Page extract:
=======

I pre-process all the book titles to create a list of noun phrases for each book:
public class NounPhrase { public List<string> Adjectives { get; set; } public string Noun { get; set; } }
Once I filled in all the books, I used the same parser to return one noun phrase from the search text. Then my search algorithm only matches the noun phrase metadata from my search against the noun phrase metadata of each book.
When I first approached this problem I looked at a few sentence fragments that came out of the NLP Parser and I saw trees that looked like this:
(ROOT (FRAG (NP (DT the) (JJ white) (NN whale))))
I quickly wrote a recursive method in the TreeFind class to search for a noun phrase (NP) and then scan all the leaves of that level for adjectives (JJ) and nouns (NN). Then I discovered that there are proper nouns and they are marked as NNP. I added those to the noun scanning. My first real brick wall was when I parsed this phrase:
The whale with the white fin
That fragment decoded into this tree:
(ROOT (NP (NP (DT the) (NN whale)) (PP (IN with) (NP (DT the) (JJ white) (NN fin)))))
There is a noun phrase that contains two noun phrases. To get around the nested noun phrases, I checked to see if a noun phrase had noun phrase child nodes. If it did, then I skipped down the tree and parsed the lowest level noun phrase. That took care of my immediate problem. Except for the fact that there are two noun phrases, which I fixed by expanding my noun phrase storage to be a list of noun phrase. Now I have to check to see if the search noun or nouns are contained in the list of nouns for the book.
To make that work right, I scored nouns as a 100. This gives me up to 99 adjectives that count as a 1. Each noun phrase is computed according to the matching noun and adjectives, then the highest scoring noun phrase is returned. It works, but I would test another algorithm to add both noun phrases together. That way, if a search string contained both noun phrases, then it would be worth more than just one match. To test something like this, I’d have to setup more test data (maybe 1,000 records or more). My test data would need to contain many multiple noun phrase sentences.
The next challenge came when I tried to use a conjunction, like this:
The blue or white whale
Producing a tree like this:
(ROOT (FRAG (NP (DT The) (ADJP (JJ blue) (CC or) (JJ white)) (NN whale))))
There is a new sub-tree called ADJP which stands for adjective phrase. To handle this in a very simple manner, I had to recursively call one more level to get the adjectives from that sub-tree.
What are the results of my search? Currently the search engine will produce this output for the search phrase “The white whale”:
101 White Whale 100 The Whale with the White Fin 100 Sperm whale 100 The blue whale 100 Humpback Whale 100 The Whale
I put the computed ranking on the left side for troubleshooting purposes. Notice how the whale with the white fin doesn’t count the word “white” as an adjective that belongs to the noun “whale”. This is exactly what I was looking for. The search results make more sense than the earlier “or” search.

=======

From the text on noun phrase search, list every parse tree tag whose meaning is stated, and give that meaning beside each tag.

Dataset excerpt:
=======

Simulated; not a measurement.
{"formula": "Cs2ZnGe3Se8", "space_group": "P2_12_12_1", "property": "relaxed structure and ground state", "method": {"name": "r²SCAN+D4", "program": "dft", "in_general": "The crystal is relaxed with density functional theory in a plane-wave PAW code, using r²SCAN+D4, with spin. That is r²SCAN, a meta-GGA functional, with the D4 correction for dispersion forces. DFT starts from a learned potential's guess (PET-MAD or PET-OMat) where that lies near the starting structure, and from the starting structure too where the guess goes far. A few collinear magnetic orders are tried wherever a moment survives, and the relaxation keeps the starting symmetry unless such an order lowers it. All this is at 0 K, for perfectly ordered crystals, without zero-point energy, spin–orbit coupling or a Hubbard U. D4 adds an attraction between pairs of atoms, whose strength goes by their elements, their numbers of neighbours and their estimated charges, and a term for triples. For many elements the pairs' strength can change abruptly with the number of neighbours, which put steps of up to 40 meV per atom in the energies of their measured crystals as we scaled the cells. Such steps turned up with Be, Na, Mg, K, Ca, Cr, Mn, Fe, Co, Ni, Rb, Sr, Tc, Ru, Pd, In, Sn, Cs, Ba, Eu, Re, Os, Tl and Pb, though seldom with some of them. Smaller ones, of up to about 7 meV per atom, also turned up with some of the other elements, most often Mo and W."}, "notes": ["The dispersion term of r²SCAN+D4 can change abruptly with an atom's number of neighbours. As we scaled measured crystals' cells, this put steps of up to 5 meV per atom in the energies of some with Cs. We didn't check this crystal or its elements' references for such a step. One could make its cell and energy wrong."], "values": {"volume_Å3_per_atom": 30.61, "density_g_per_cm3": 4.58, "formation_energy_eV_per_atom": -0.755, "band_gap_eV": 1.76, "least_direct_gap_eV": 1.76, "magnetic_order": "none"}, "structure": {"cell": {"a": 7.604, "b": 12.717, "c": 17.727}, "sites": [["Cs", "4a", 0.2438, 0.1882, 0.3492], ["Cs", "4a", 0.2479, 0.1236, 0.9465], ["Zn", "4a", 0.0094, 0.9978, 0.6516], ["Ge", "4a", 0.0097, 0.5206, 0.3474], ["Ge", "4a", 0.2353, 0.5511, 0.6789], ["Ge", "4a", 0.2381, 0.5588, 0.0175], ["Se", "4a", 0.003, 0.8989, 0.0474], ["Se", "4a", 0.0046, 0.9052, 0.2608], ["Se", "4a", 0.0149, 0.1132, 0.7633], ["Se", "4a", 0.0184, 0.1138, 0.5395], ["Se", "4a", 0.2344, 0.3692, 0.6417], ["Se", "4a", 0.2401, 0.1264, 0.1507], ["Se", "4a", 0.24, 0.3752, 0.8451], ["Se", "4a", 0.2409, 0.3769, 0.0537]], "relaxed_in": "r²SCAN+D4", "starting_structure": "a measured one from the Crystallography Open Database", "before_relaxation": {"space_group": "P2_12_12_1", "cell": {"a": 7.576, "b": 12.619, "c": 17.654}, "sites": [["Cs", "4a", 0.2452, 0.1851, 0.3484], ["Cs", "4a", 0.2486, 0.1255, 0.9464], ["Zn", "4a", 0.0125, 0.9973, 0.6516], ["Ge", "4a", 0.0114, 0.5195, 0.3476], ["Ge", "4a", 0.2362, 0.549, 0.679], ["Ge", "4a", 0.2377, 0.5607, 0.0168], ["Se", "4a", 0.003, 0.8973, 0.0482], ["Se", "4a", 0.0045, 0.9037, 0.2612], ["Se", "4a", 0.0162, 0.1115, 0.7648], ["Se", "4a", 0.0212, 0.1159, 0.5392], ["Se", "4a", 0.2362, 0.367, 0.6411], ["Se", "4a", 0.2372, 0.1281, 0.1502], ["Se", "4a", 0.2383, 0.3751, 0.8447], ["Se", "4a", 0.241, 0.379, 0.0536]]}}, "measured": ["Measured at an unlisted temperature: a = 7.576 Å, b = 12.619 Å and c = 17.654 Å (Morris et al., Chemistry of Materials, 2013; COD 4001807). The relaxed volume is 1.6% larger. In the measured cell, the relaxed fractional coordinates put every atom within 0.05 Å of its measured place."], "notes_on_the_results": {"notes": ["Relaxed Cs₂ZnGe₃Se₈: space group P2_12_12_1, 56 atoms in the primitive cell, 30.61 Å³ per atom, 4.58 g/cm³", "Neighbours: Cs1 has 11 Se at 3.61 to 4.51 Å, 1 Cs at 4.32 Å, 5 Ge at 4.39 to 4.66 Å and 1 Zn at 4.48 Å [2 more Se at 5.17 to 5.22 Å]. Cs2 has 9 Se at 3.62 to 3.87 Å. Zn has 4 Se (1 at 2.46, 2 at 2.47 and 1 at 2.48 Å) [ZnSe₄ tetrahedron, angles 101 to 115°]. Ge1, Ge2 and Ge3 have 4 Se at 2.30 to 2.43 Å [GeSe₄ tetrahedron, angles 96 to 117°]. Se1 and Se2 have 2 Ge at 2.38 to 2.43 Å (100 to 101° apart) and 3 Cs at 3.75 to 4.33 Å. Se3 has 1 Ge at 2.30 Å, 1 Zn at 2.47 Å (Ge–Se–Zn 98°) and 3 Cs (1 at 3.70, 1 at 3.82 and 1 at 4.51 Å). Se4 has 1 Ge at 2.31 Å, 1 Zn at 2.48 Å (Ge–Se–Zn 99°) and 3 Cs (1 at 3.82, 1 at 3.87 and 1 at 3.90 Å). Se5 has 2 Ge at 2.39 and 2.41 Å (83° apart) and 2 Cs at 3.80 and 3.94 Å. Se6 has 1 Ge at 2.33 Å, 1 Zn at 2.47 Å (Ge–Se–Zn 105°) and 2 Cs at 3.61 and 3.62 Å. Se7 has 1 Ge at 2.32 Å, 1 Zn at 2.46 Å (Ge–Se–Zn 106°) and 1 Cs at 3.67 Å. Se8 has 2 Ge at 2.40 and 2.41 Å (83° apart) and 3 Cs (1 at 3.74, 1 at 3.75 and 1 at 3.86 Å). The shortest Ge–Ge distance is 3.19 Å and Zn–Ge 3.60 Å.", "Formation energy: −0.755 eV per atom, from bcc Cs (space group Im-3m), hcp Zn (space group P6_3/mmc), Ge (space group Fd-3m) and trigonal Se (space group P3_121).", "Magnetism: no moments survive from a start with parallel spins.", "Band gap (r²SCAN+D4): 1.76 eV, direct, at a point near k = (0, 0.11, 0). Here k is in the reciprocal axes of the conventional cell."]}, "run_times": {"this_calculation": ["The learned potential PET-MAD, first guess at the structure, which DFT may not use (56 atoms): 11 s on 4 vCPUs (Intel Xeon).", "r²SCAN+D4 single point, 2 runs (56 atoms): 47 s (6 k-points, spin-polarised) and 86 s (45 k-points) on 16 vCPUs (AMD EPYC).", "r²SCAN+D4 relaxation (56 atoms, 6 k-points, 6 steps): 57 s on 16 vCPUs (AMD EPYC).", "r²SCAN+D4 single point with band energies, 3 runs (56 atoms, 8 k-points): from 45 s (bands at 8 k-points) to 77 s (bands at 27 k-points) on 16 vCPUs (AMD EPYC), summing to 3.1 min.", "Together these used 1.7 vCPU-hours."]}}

=======

Exercise result:
- NP: noun phrase
- JJ: adjectives
- NN: nouns
- NNP: proper nouns
- ADJP: adjective phrase